John Kirby, the National Security Council’s Coordinator for Strategic Communications, called Russia’s allegation that the US directed Ukraine to carry out such an attack “ridiculous.”

Secretary of State Anthony Blinken said it the US did not know who was responsible. “I would take anything coming out of the Kremlin with a very large shaker of salt,” he told a Washingon Post event on Wednesday.

Who else could be responsible?

If Ukraine wasn’t the perpetrator, one possibility is that the incident was the work of Russian partisans — as claimed by a former Russian lawmaker linked with militant groups in Russia.

Ilya Ponomarev told CNN’s Matthew Chance that “it’s one of (the) Russian partisan groups,” adding that “I cannot say more, as they have not yet publicly claimed responsibility.” Ponomarev, who lives in exile in Ukraine and Poland, was the only Russian MP to vote against the annexation of Crimea by Russia in 2014 and has since been included on a list of terrorist suspects, according to the Russian authorities.

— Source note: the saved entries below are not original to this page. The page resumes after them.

r2SCAN predicts that monoclinic Hf5ScC6 in C2/m, monoclinic has a lattice constant a of 5.691 angstrom, a unit cell dimension b of 9.847 angstrom, a lattice parameter c of 5.682 angstrom, a density of 11.17 g/cm3, a mean nearest-neighbour (NN) spacing of 2.307 angstrom and an angle between the a and c axes of the conventional cell of 109.5 °.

Computed values

At the GGA-PBE level, VN (P-6m2) (on the lattice of TaN) (remark: without LO-TO splitting) shows a top zone-centre optical mode of 370 cm^-1.
At the LDA level, Ti₂N₂IBr (Pmm2, No. 25) (remark: without LO-TO splitting) shows a top zone-centre optical mode of 659 cm^-1.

YFeCo₃B [#191] by PBEsol+DMFT at 600 K with a fixed double counting, paramagnetic -> paramagnet's gap by DMFT 0.0 eV, largest instantaneous local moment along one axis by DMFT 2.55 μB, paramagnet's largest lasting local moment along one axis by DMFT 2.20 μB
Li₂Ti₃O₇ [#11] by DFT-HSE06 -> theoretical least direct gap 4.85 eV
C₆H₄BO₂Br [#15] by diffusion Monte Carlo on cohesion (with LDA's fixed nodes) -> cohesive energy by diffusion Monte Carlo 5.29 eV per atom
ZnFeCrO₄ spinel [#74] by DFT-HSE06 -> theoretical band gap 2.69 eV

According to Ponomarev, members of partisans group inside Russia are usually “youngsters, students, residents of large cities. I am aware of the partisan activity in approximately 40 cities across Russia,” he told CNN.

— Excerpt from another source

Within DFT-PBE, NbWSe2Te2 in P3m1 (remark: doubtful: the average over energy may be far from the value at the Fermi level itself, and can even change the other way) is found to have a density of states within about 0.4 eV of the Fermi level of 0.453 states/eV per atom. Within DFT (LDA), Au substituting for Hg (next to 3 S and 1 Te) in Hg2STe in R3m (1 in 14) is found to have a density of states within about 0.4 eV of the Fermi level of 0.161 states/eV per atom. Within DFT-PBE, NbTaN<sub>2</sub> in Cm is found to have a density of states within about 0.4 eV of the Fermi level of 0.090 states/eV per atom. Ni<sub>4</sub>Pd in C2/m was studied in DFT (LDA), where its density of states within about 0.4 eV of the Fermi level equals 1.642 states/eV per atom, its spin polarisation near the Fermi level equals -60.11 % and its largest spin moment on one atom equals 0.705 μB.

Evidence of actual partisan activity inside Russia remains scant. A formation calling itself the Russian Volunteer Corps is fighting on the side of Kyiv in Ukraine and claimed to have carried out a brief armed incursion into Russian territory earlier this year, but the group’s size is unclear. Russia claims Ukraine has carried out drone strikes on military airfields in western and southwestern Russia, but Kyiv has neither confirmed nor denied those allegations.

Others speculate that the incident could have been a false flag operation to either rally the public or escalate Russia’s military mobilization. Myhaylo Podolyak, an advisor to the Ukrainian Presidential Office, told CNN that Moscow’s claims about the incident were an attempt at controlling the narrative ahead of a much anticipated Ukrainian counter offensive.

“Russia without a doubt is very afraid of Ukraine starting an offensive on the frontline and is trying to seize the initiative, distract the attention and create distractions of a catastrophic nature,” he said. “So, Russian statements on such staged operations need to be taken as an attempt to create pretext for a large scale terrorist attack in Ukraine.”

The Institute for the Study of War has also assessed that “Russia likely staged this attack in an attempt to bring the war home to a Russian domestic audience and set conditions for a wider societal mobilization.”

US officials have also said they were still assessing the incident, and had no information about who might have been responsible. Whatever the truth, any admission of a security breach at the heart of the Kremlin is remarkable.

What happens next?

Moscow already launched a wave of missiles at Kyiv following the incident, a move in line with its playbook after previous flashpoints in the war.

And messages written on Russian drones launched at Odesa overnight read “for Moscow” and “for the Kremlin,” according to the Ukrainian military, an apparent reference to the alleged attack.

US and Ukrainian officials have in the past warned that Russia has planned so-called “false flag” attacks along Russia’s border with Ukraine as a pretext for military escalation, including Russian claims ahead of last year’s full-scale invasion that Ukraine was sending “saboteurs” over the Russian border. Russia has also been embarrassed in recent months by symbolic incidents such as the sinking of the guided-missile cruiser Moskva, the flagship of its Black Sea fleet, under disputed circumstances.

Moscow is also looking to project strength by following through with its planned Victory Day parade. Peskov reiterated that the parade would go ahead as planned.

But while Russia has on occasion used missile bombardments around Ukraine to show its anger following flashpoints in the conflict, the ground fighting in eastern Ukraine has been bogged down in stalemate for months and it appears unlikely that Wednesday’s incident will have a material impact on momentum.